== What you should do ==
Report every line from the material that contains the word "cation".

== Record set ==
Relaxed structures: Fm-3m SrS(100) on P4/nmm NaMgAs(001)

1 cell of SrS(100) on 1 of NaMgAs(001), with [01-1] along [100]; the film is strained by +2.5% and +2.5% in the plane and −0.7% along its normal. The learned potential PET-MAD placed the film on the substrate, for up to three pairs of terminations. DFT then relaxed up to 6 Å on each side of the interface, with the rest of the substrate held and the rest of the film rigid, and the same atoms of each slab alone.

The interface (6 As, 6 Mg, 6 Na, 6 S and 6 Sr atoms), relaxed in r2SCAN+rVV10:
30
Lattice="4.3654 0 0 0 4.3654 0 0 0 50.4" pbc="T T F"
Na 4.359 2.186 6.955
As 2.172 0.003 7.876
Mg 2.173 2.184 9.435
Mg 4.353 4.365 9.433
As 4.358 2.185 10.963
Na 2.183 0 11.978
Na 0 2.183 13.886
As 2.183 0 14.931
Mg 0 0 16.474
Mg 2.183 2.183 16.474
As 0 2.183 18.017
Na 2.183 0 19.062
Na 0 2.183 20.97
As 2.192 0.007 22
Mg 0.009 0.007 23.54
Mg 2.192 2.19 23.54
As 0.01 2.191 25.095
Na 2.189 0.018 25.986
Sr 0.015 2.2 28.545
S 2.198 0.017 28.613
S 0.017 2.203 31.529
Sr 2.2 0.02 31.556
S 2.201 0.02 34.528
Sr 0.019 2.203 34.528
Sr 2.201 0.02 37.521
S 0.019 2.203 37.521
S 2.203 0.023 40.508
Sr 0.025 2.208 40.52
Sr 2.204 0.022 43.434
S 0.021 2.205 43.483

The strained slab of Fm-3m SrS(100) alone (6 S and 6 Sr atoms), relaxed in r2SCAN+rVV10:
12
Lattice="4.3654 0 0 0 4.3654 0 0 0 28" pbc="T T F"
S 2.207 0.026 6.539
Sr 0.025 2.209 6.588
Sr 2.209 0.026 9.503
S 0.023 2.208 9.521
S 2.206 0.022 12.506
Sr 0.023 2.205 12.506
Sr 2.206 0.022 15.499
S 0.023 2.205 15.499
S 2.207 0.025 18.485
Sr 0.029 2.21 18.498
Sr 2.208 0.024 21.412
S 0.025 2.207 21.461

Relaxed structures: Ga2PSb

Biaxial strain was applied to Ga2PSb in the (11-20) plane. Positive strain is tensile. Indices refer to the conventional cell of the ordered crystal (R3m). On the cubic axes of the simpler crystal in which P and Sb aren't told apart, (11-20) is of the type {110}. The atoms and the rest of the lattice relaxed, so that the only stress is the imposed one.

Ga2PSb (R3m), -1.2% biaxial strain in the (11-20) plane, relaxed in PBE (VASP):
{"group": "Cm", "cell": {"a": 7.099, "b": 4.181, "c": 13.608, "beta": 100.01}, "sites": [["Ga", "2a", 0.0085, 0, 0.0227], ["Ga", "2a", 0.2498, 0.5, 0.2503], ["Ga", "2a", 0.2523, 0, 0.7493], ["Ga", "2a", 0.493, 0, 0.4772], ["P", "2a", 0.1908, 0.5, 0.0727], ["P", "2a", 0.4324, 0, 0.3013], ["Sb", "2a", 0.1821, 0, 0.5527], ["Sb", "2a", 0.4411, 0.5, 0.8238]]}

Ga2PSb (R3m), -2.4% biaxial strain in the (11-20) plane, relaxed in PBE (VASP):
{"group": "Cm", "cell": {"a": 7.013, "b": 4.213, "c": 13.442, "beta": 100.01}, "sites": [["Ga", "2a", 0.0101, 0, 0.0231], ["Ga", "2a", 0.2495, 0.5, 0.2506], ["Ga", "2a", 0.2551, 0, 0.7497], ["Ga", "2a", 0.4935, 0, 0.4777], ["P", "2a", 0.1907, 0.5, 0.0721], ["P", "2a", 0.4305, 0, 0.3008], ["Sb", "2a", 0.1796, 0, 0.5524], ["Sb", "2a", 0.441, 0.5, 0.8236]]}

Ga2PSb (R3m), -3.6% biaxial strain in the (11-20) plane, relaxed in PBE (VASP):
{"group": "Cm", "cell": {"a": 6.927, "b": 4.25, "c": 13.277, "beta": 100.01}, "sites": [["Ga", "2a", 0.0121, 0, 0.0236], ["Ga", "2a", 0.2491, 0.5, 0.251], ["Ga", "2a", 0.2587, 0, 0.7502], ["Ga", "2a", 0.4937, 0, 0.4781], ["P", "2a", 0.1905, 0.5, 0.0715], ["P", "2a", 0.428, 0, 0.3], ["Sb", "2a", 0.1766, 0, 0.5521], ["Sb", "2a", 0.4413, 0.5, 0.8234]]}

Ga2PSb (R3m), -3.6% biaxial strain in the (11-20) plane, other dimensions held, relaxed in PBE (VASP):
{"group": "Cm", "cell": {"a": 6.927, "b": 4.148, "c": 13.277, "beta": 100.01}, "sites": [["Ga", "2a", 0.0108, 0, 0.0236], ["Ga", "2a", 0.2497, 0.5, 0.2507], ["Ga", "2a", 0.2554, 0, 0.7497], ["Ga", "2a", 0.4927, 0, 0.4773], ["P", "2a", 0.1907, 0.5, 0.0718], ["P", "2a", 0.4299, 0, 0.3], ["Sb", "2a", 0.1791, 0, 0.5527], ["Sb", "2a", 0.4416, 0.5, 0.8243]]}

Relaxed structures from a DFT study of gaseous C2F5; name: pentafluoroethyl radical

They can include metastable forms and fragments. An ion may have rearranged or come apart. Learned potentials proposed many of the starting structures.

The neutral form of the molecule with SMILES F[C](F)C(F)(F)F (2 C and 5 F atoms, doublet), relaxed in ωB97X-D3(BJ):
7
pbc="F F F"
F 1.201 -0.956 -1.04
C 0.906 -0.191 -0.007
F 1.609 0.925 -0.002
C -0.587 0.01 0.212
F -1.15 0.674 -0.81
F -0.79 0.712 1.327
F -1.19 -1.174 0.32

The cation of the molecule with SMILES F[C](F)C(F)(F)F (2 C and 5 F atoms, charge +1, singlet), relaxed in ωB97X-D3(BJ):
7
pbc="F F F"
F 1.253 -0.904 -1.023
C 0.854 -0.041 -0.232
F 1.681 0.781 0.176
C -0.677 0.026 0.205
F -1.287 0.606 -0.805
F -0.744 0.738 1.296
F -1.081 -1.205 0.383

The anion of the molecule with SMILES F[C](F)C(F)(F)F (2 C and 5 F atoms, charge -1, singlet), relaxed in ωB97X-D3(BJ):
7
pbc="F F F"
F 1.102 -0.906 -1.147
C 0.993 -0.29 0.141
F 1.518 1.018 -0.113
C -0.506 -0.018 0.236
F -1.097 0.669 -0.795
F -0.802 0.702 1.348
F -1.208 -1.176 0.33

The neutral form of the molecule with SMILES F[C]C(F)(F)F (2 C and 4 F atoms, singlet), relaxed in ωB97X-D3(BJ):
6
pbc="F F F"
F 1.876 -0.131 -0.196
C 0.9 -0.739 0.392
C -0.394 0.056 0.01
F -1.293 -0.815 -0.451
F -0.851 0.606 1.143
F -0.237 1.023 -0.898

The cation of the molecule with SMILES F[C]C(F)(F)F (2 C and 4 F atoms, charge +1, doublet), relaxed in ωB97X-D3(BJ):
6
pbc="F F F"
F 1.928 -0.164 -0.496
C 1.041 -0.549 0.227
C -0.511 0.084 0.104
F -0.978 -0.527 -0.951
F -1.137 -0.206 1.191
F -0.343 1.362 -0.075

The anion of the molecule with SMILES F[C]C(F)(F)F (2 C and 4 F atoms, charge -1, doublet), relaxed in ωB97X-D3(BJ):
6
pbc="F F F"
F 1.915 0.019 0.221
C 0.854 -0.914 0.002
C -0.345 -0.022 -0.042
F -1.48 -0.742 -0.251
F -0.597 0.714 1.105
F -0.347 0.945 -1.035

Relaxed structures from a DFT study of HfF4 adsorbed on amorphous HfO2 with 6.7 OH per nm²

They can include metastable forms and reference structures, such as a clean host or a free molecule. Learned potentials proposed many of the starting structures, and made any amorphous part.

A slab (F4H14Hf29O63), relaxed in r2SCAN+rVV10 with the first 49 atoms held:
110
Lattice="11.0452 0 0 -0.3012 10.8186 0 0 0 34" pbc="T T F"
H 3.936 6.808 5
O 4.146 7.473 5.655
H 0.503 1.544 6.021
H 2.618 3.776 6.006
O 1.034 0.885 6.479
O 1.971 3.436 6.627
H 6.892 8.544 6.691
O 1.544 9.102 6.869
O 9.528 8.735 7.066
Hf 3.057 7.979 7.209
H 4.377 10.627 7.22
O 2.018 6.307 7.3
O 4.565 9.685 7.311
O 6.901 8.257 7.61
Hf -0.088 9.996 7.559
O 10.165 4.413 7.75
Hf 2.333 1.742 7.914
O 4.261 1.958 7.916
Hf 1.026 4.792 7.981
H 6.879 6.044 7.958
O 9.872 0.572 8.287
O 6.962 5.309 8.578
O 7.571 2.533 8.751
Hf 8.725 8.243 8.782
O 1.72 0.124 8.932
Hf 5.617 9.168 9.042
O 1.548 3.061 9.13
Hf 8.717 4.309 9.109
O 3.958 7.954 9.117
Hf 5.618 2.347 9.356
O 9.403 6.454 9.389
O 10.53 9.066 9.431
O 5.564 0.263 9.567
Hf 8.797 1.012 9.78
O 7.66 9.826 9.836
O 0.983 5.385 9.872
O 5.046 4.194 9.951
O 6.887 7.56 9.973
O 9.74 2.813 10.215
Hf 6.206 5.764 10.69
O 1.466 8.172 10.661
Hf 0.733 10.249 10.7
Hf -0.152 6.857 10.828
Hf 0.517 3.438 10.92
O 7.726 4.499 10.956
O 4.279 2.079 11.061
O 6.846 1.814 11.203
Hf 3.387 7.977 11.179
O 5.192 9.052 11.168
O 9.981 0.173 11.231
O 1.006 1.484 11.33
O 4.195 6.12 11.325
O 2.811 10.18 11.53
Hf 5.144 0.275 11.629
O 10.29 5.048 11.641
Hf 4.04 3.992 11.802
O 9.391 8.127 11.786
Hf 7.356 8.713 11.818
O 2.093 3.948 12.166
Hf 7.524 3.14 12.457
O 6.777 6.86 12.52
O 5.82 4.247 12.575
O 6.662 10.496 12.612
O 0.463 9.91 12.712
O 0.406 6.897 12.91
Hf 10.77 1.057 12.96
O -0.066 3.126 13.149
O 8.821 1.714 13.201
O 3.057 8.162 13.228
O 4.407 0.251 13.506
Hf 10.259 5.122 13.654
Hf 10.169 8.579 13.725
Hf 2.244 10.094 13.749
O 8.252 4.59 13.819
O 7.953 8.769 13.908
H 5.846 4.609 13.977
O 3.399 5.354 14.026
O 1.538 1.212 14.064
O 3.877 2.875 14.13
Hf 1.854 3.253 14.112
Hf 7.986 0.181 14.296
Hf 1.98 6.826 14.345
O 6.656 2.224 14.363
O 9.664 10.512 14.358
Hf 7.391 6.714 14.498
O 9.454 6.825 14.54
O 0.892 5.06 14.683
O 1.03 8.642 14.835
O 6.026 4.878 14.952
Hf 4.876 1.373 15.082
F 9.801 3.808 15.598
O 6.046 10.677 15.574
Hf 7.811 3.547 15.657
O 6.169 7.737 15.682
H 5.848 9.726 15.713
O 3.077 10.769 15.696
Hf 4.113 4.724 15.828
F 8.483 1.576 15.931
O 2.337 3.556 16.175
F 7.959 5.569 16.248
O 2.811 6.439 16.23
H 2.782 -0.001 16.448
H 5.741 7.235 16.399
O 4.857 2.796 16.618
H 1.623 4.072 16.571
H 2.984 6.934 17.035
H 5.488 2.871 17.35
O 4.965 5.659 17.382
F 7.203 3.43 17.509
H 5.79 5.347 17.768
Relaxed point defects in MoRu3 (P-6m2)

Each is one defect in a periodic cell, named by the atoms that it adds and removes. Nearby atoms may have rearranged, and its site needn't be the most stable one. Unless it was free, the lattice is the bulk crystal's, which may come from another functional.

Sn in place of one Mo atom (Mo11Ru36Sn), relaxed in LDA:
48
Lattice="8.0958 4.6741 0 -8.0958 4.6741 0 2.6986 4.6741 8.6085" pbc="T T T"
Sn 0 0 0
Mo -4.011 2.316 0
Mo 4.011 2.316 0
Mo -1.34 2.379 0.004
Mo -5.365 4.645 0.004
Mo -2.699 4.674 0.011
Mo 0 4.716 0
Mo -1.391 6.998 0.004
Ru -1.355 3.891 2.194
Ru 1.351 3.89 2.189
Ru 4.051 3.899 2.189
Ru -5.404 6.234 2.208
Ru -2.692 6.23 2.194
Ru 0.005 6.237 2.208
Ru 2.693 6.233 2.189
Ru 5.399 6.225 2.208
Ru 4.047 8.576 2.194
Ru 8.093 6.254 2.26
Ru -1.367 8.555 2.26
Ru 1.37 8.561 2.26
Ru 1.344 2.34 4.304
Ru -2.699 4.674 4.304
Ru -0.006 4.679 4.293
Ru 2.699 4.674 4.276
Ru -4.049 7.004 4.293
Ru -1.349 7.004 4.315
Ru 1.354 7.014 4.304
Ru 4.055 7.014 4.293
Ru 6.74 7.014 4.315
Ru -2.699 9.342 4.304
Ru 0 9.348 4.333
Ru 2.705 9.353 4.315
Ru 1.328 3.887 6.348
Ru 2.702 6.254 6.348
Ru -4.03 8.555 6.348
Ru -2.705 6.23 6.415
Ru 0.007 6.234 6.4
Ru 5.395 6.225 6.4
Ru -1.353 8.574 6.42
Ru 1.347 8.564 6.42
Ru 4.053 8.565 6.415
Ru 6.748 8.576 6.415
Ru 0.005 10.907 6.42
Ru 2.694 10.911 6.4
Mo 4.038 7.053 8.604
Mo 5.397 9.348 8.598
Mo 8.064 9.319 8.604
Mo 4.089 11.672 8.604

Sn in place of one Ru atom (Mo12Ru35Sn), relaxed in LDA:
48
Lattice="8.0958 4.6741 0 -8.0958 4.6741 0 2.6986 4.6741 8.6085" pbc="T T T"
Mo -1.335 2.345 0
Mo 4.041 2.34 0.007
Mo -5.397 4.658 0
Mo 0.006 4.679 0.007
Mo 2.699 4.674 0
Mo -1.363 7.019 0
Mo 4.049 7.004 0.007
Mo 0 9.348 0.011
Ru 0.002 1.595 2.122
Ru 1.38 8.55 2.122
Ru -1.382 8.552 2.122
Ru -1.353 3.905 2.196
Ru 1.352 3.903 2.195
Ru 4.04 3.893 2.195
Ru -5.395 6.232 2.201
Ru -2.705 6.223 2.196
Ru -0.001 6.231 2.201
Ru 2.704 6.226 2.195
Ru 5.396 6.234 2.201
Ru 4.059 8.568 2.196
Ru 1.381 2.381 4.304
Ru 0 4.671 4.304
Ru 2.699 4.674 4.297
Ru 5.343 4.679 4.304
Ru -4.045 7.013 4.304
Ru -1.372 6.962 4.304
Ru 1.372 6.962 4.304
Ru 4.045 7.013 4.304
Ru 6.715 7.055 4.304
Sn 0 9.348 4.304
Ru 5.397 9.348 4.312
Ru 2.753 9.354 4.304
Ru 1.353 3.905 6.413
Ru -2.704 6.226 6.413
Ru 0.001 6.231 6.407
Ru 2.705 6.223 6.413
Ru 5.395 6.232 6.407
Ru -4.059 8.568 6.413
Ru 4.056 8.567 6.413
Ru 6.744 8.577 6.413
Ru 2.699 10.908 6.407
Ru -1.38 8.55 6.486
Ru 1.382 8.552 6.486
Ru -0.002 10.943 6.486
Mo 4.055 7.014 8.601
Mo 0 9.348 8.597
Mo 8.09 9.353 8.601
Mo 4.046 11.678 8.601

== Task output ==
The cation of the molecule with SMILES F[C](F)C(F)(F)F (2 C and 5 F atoms, charge +1, singlet), relaxed in ωB97X-D3(BJ):
The cation of the molecule with SMILES F[C]C(F)(F)F (2 C and 4 F atoms, charge +1, doublet), relaxed in ωB97X-D3(BJ):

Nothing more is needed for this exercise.